Friday 20 April 2007

Friday's Finch...

This pretty little bird showed up in the garden last week and stayed…as I write this I’m watching one of them scatching in the gravel outside my office window.


Scottish-Gold-Finch

The goldfinch is not rare or endangered but this is the fist time we have had one in our garden. As usual, I had to identify the newcomer and then went online to get some background. I wasn’t going to write about this little bird (I don’t want to bore you all) but there are some interesting facts about goldfinches in history and I thought I would share some of them here.

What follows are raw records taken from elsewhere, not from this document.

| Crystal | Space group | Case | Method | Result | lab value |
|---|---|---|---|---|---|
| Ca2AuO2Cl | R-3m | +2% biaxial strain in the (0001) plane, other dimensions held | LDA | energy difference ΔE with respect to the unstrained lattice 7.318 meV/atom; mean biaxial stress (tension positive) 3.180 GPa | - |
| La2Nb2SiO9 | C2/m | - | SevenNet-0 (machine-learned potential) | formation energy per atom -2.98 eV atom⁻¹ | - |
| CrI3 | Pm-3m, #221 | - | HSE | theoretical band gap 0.00 eV | CrI3 (C2/m): optical gap = 1.14 eV (single crystal, 300 K, transmittance and reflectance) |
| SrNiCuSi | P63mc, #186 | - | GGA-PBEsol | theoretical band gap 0.00 eV | - |
| Ca5Ga2As4 | Cmce, #64 | - | r²SCAN | V/N 29.4 Å³ per atom | - |
| Ti3HfCN3 | P4/mmm, #123 | uniaxial strain ∥ [110]: +4.5% | GGA-PBEsol | V/N 10.3 Å³ per atom | - |
| BaSrLaBiO6 | Cm, #8 | lattice fixed to that of BaSrLaTaO6 | mBJ | electron band mass 0.57 m₀ | - |
| Ag3CuSe2 | R32 | -1.5% biaxial strain in the (11-20) plane | BEEF-vdW | density of states N(E) averaged over approximately E_F ± 0.2 eV 0.065 states/eV per atom; energy difference ΔE with respect to the unstrained lattice 2.387 meV/atom; mean biaxial stress (tension positive) -1.113 GPa | - |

Goldfinches were kept as caged birds for their song, a melodious silvery twittering, and during Victorian times they were successfully crossed with Canaries to produce prettier songbirds. The resulting birds (known as Mules) could not be bred with as they were sterile but they are still being raised today.

In the wild, goldfinches feed on small seeds from plants like thistles and teasels but will catch insects when raising their young. Because it eats from and nests in thorns and thistles, this bird is associated in Christian symbolism with the Passion and the Crown of Thorns and appears in paintings of the Madonna and Child. It is also an emblem of endurance, fruitfulness and persistence and during medieval times, the goldfinch was even used by some as a charm to ward off the plague.

At about five inches long and weighing a megre half ounce these are a lot of attributes for such a small bird but it’s a very pretty small bird!